Officials have found how Chinese residents utilize cryptocurrencies to circumvent government prohibitions and send money out of the country as the Chinese government continues to attack cryptocurrencies.
Chinese ignore government restrictions on cryptocurrency
China’s central bank declared all Bitcoin and other virtual currency transactions illegal last month, stepping up a battle to stop the use of unlicensed digital money.
In 2013, Chinese banks were prohibited from dealing with cryptocurrencies, but the government reminded them this year. Officials were concerned that Bitcoin mining and trade could still be taking place, putting the state-run banking system in danger.
“Virtual currency derivative transactions are all illegal financial activities and are strictly prohibited,” the People’s Bank of China said on its website. Cryptocurrency proponents claim that they provide anonymity and flexibility, but Chinese regulators are concerned that they would erode the Communist Party’s control over the financial system and that they will aid in the concealment of illegal behavior.

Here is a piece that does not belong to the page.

learned potential PET-MAD and D3(BJ), 4 runs (137 to 146 atoms): 1,745 to 2,751 s each on 16 vCPUs (Intel Xeon).", "r²SCAN+rVV10 relaxation of a molecule in the DFT code, with the learned potential PET-MAD choosing the steps, 4 runs (2 to 16 atoms): 15 to 70 s each on 8 vCPUs (AMD EPYC).", "r²SCAN+rVV10 single point of a molecule in the DFT code, with a search for lower electronic states, 4 runs (2 to 16 atoms): 16 to 91 s each on 8 vCPUs (AMD EPYC).", "r²SCAN+rVV10 relaxation, with the learned potential PET-MAD choosing the steps, 13 runs (121 to 146 atoms): 23 to 339 s each on 16 vCPUs (AMD EPYC, Intel Xeon).", "anneals by molecular dynamics, and relaxations with a learned potential, and not DFT, 6 runs (137 to 146 atoms): 58 to 199 s each on one shared H100.", "r²SCAN+rVV10 single point, with a search for lower electronic states, 16 runs (121 to 146 atoms): 81 to 294 s each on 16 vCPUs (AMD EPYC, Intel Xeon).", "r²SCAN+rVV10 search for a saddle in the DFT code, with the learned potential PET-MAD choosing the steps, 4 runs (137 to 146 atoms): 81 to 98 s each on 16 vCPUs (AMD EPYC, Intel Xeon).", "rev-vdW-DF2 single point, with a search for lower electronic states, 2 runs (132 to 141 atoms): 33 to 34 s each on 16 vCPUs (AMD EPYC).", "optB88-vdW single point, with a search for lower electronic states, 2 runs (132 to 141 atoms): 29 to 34 s each on 16 vCPUs (AMD EPYC).", "HSE06-D3(BJ) single point, with a search for lower electronic states, 2 runs (132 to 141 atoms): 15 to 19 s each on one H100.", "ωB97M-V single point, with a search for lower electronic states, 2 runs (132 to 141 atoms): 32 to 34 s each on one H100.", "rev-vdW-DF2 single point of a molecule in the DFT code, with a search for lower electronic states, 4 runs (2 to 16 atoms): 15 to 135 s each on 8 vCPUs (AMD EPYC, Intel Xeon).", "optB88-vdW single point of a molecule in the DFT code, with a search for lower electronic states, 4 runs (2 to 16 atoms): 11 to 136 s each on 8 vCPUs (AMD EPYC, Intel Xeon).", "HSE06-D3(BJ) single point of a molecule in the DFT code, with a search for lower electronic states, 2 runs (2 to 5 atoms): 14 to 23 s each on 8 vCPUs (AMD EPYC).", "ωB97M-V single point of a molecule in the DFT code, with a search for lower electronic states, 2 runs (2 to 5 atoms): 35 to 38 s each on 8 vCPUs (AMD EPYC).", "HSE06-D3(BJ) single point of a molecule in the DFT code, with a search for lower electronic states, 2 runs (16 atoms): 12 to 15 s each on one H100.", "ωB97M-V single point of a molecule in the DFT code, with a search for lower electronic states, 2 runs (16 atoms): 30 to 33 s each on one H100.", "rev-vdW-DF2 single points on 7 structures in the DFT code, with a search for lower electronic states, 2 runs (137 to 146 atoms): 266 to 389 s each on 16 vCPUs (AMD EPYC, Intel Xeon).", "optB88-vdW single points on 7 structures in the DFT code, with a search for lower electronic states, 2 runs (137 to 146 atoms): 263 to 287 s each on 16 vCPUs (AMD EPYC).", "HSE06-D3(BJ) single points on 7 structures in the DFT code, with a search for lower electronic states, 2 runs (137 to 146 atoms): 107 to 115 s each on one H100.", "ωB97M-V single points on 7 structures in the DFT code, with a search for lower electronic states, 2 runs (137 to 146 atoms): 209 to 225 s each on one H100.", "r²SCAN+rVV10 force constants by finite differences in the DFT code, 7 runs (132 to 146 atoms): 152 to 2,309 s each on 16 vCPUs (AMD EPYC, Intel Xeon).", "r²SCAN+rVV10 force constants by finite differences in the DFT code (5 atoms): 143 s on 8 vCPUs (AMD EPYC)."]}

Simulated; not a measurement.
{"title": "Selective deposition: Ru(PhEt)(Et-chd) [(1-ethyl-1,4-cyclohexadiene)(ethylbenzene)ruthenium] on a layer of the inhibitor pyridine on bare TiN(100)", "layer": {"each_molecule_binds_by": "pyridine → C₅H₄N* + ½ H₂", "molecules_in_the_full_cell": 8, "molecules_per_nm2": 4.5, "note": "The layer is taken as given here, whether or not it would form and last at a process's temperature."}, "notation": "A star marks what is bound to the surface, and an inhibitor's group is written as its formula in square brackets.", "series": [{"series": "Selective deposition: Ru(PhEt)(Et-chd) [(1-ethyl-1,4-cyclohexadiene)(ethylbenzene)ruthenium] on a layer of pyridine on each surface", "what_changes": "the surface"}, {"series": "Selective deposition: each precursor on a layer of pyridine on bare TiN(100)", "what_changes": "the precursor"}, {"series": "Selective deposition: Ru(PhEt)(Et-chd) [(1-ethyl-1,4-cyclohexadiene)(ethylbenzene)ruthenium] on a layer of each inhibitor on bare TiN(100)", "what_changes": "the inhibitor"}], "method": {"slab": "The slab was cut from the bulk crystal, with 4 atomic layers. The lowest 2 are held at the bulk's places. Its pattern was then repeated in a wider cell. Learned potentials proposed the layer's packing. For this record DFT relaxed all but the 80 held atoms of the slab's 240 (Ti₈₀C₄₀H₃₂N₈₈), in a periodic cell of 13.36 by 13.36 Å at 90° (1.78 nm²) that is 32.5 Å high. Those atoms and that height are the full layer's.", "dft": "Plane-wave PAW DFT, with a cutoff of 510 eV (around which the plane waves fade out), a 2×2 mesh of k-points shifted from Γ by 0.5 and 0.5 of a step, Gaussian smearing of 0.2 eV and a dipole correction. Each gas is one molecule in a box, at the same cutoff. Structures were converged on r²SCAN+rVV10's own forces, to 0.05 eV/Å, or at worst 0.1, unless a doubt says otherwise, by our optimiser, in which a learned potential only chooses the next point. Each energy is then a single point with a search for lower electronic states, magnetic ones included. The values in optB88-vdW and rev-vdW-DF2 are such single points on r²SCAN+rVV10's structures, and not those methods' own minima or saddles.", "search": "The structures were proposed by the potential PET-MAD (PET-MAD-S 1.6, learned from r²SCAN without spin), with D3(BJ) added. For binding, the whole precursor was dropped on the layer from up to 40 starts, and the lowest were briefly annealed with the layer. A reaction's own start counts as bound too, unless the potential's way in to it has a hump that would hinder it. A lower start behind such a hump is noted, or listed as a reaction if it binds by over 1.8 eV. Each search's energies count from the lowest, in DFT, of a few forms of the layer alone, among them any lower one that it had itself made. These reactions were searched, unless a note says otherwise: the sort that is fastest on the clean face and up to two others, at the roomiest places that the layer leaves, and the likeliest of a few sorts of attack on the inhibitor. For each, the precursor was lowered into the layer from up to 40 starts, held with its bonds half made, and annealed. The lowest structures were climbed to saddles, or scanned along those bonds. Where the top was low, the precursor was also drawn back out by stages, to look for a higher point on its way in. DFT then converged the best path's top and its products, but didn't follow the path between them. A saddle has a negative curvature in DFT along the reacting bonds, and may have soft unstable motions besides. Where none was reached, the top is a structure that springs held, without the springs' energy, which can lie above or below the true saddle. Where the way in has a top too, the values are for the one whose free energy at 500 K is estimated to be higher, and each rate takes whichever is higher by its own method and temperature. A second learned potential also annealed some of the best structures, and its structure is used where DFT found that clearly lower. A lower pose or path, or another reaction altogether, may exist.", "states": "All of these are r²SCAN+rVV10's, unless a key names another method. An atom's number is its place in the cell, and a bonded neighbour is any atom within about 1.3 times the sum of the covalent radii, which at a saddle can be a mere contact. Energies count from the surface before the step, with any arriving gas far away. The dipole is the whole cell's, and is positive where its positive end is on top. The room above a site is the mean distance to the inhibitors' nearest heavy atom from points 1.5, 3 and 4.5 Å above it, each counted up to 6 Å.", "rates": "Rates are by transition-state theory, from each named method's energies on r²SCAN+rVV10's structures, with a value for each temperature. The spread is the range of the methods' logarithms. rev-vdW-DF2 and optB88-vdW are close kin, so their agreement shows little. Gases are ideal, with their translation, rigid rotation, symmetry number and spin. Vibrations from the clean face are r²SCAN+rVV10's harmonic ones for the same state without the inhibitor, so they leave out any entropy that crowding takes. Estimated vibrations come from a rule of ours, which turns a gas's rigid motions into soft vibrations and is fitted to calculated ones, so their prefactors are only typical ones. On 919 calculated states, most of them outside that fit, it misses the free energy's thermal part by 12% on average (about 13-fold in a rate at 280 °C), and by far more with bulky ligands, so it's shifted to match a like calculated state where there is one. Every site is taken to cover 0.2 nm², to match the calculated one, to ignore its neighbours and to trap each molecule that strikes it while it's empty.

Many Chinese citizens, according to the Chinese authorities, are using cryptocurrencies to transmit money abroad, particularly to their neighbor Japan. Japanese regulators were the ones who discovered large foreign transactions from China to Japan this time.
During an inquiry, it was determined that the Chinese were using cryptocurrencies to send money to Japan. The monies were then changed into Japanese yen.
The revelation was made during a Japanese inquiry into corporate financial transfers, according to the Chinese authorities. A Japanese photographic company provided a conduit for Japan’s National Tax Agency.